### [Provided text]
Hint: Consider a rotation by angle $$\frac{2\pi}{n}$$ Apply this rotation $n$ times and you get the identity, but for each $k < n$, applying it $k$ times does not give the identity. Can you write a relevant rotation matrix?

2

Here's a cute way of looking at it: let

$J = \begin{bmatrix} 0 & -1 \\ 1 & 0 \end{bmatrix}; \tag{1}$

then

$J^2 = -I. \tag{2}$

From (1) and (2) it follows that

$((\cos \theta)I + (\sin \theta)J)^n = ((\cos n \theta)I + (\sin n \theta)J); \tag{3}$

the proof of (3) is virtually identical to that of de Moivre's formula (see http://en.m.wikipedia.org/wiki/De_Moivre's_formula); indeed, the algebraic maneuvers are essentially the same in either case. Noting that

$(\cos \theta)I + (\sin \theta)J = \begin{bmatrix} \cos \theta & -\sin \theta \\ \sin \theta & \cos \theta \end {bmatrix}, \tag{4}$

it follows from (3) that

$\begin{bmatrix} \cos \theta & -\sin \theta \\ \sin \theta & \cos \theta \end{bmatrix}^n = \begin{bmatrix} \cos n \theta & -\sin n \theta \\ \sin n \theta & \cos n \theta \end{bmatrix}. \tag{5}$

Now setting $\theta = \frac{2 \pi}{n}$, we let

$A = \begin{bmatrix} \cos \frac{2 \pi}{n} & -\sin \frac{2\pi}{n} \\ \sin \frac{2\pi}{n} & \cos \frac{2\pi}{n} \end{bmatrix}, \tag{6}$

and we see from (5) that

$A^n = \begin{bmatrix} \cos 2\pi & -\sin 2\pi \\ \sin 2\pi & \cos 2\pi \end{bmatrix} = I, \tag{7}$

whereas for $k$, $1 \le k \le n -1$,

$A^k = \begin{bmatrix} \cos \frac{2\pi k}{n} & -\sin \frac{2\pi k}{n} \\ \sin \frac{2\pi k}{n} & \cos \frac{2 \pi k}{n} \end{bmatrix} \ne I, \tag{8}$

establishing the desired result.

### [Work order]
Using the text about rotation matrices, answer these short questions.
(a) By what angle does the hint say to consider a rotation?
(b) What does $J^2$ equal in equation (2)?
(c) The proof of (3) is said to be virtually identical to the proof of which formula?

### [Dataset extract]
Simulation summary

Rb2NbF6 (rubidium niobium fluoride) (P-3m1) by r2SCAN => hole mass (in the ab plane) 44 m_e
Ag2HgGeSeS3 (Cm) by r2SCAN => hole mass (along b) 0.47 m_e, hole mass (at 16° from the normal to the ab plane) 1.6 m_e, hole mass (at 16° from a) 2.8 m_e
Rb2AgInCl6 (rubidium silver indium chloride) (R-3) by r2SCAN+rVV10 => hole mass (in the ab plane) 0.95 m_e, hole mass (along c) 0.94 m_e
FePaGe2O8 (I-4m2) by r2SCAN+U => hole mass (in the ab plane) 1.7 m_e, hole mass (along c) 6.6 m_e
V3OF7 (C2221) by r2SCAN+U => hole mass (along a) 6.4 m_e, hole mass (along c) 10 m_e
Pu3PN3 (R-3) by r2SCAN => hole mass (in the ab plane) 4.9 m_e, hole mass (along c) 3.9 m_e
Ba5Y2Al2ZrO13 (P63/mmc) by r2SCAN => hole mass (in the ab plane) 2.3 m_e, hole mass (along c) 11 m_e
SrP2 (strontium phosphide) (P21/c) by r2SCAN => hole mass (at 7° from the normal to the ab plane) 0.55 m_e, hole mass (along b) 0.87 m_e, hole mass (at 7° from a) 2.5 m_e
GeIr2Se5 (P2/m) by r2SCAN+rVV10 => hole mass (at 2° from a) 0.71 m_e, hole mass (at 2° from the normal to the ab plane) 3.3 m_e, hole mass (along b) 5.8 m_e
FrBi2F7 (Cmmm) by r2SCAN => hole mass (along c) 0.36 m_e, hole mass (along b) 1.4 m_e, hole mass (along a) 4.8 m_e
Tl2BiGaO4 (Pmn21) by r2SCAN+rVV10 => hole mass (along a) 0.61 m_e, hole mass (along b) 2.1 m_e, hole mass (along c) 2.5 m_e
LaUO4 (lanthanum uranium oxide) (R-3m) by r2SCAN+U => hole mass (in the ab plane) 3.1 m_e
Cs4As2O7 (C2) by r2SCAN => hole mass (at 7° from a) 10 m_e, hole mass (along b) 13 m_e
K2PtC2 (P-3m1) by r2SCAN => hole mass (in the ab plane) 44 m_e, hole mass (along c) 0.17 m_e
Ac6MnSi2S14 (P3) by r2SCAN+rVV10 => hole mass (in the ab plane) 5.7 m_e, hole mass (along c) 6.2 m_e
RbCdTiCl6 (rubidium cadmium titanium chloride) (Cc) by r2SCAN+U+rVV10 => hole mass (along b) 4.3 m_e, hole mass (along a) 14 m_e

---

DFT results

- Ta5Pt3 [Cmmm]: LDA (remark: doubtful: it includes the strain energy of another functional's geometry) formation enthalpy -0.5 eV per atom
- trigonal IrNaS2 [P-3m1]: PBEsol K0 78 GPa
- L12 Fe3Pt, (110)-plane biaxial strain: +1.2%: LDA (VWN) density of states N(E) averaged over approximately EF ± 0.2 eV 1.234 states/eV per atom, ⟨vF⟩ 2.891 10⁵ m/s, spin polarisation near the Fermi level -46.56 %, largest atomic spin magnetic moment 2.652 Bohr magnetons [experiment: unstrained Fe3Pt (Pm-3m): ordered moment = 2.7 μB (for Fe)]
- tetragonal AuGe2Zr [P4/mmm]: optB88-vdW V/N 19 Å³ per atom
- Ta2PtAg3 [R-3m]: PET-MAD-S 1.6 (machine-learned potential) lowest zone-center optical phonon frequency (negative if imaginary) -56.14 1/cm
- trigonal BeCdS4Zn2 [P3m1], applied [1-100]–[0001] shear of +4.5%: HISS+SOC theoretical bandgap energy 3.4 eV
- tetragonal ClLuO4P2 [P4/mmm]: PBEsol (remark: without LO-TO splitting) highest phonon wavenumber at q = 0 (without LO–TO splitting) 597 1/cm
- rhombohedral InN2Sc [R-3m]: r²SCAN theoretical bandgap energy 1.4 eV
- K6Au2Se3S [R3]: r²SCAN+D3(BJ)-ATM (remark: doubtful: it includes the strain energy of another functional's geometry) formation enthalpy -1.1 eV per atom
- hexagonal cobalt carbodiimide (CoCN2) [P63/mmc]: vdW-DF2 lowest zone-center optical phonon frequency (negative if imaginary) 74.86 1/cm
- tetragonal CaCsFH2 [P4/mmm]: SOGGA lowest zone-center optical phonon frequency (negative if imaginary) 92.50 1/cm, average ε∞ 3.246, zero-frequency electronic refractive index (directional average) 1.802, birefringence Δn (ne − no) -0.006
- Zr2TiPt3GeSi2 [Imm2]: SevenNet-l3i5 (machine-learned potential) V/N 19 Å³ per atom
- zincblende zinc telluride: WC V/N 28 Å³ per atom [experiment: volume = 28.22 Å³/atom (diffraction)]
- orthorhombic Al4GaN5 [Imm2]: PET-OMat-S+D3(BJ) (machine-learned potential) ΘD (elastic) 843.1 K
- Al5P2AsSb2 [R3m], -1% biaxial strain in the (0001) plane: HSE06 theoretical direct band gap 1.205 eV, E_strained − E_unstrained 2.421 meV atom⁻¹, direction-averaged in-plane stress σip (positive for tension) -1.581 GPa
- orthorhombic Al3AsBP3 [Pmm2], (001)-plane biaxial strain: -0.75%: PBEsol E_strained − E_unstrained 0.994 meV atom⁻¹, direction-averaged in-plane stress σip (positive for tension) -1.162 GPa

### [Solved exercise]
(a) $\frac{2\pi}{n}$
(b) $-I$
(c) de Moivre's formula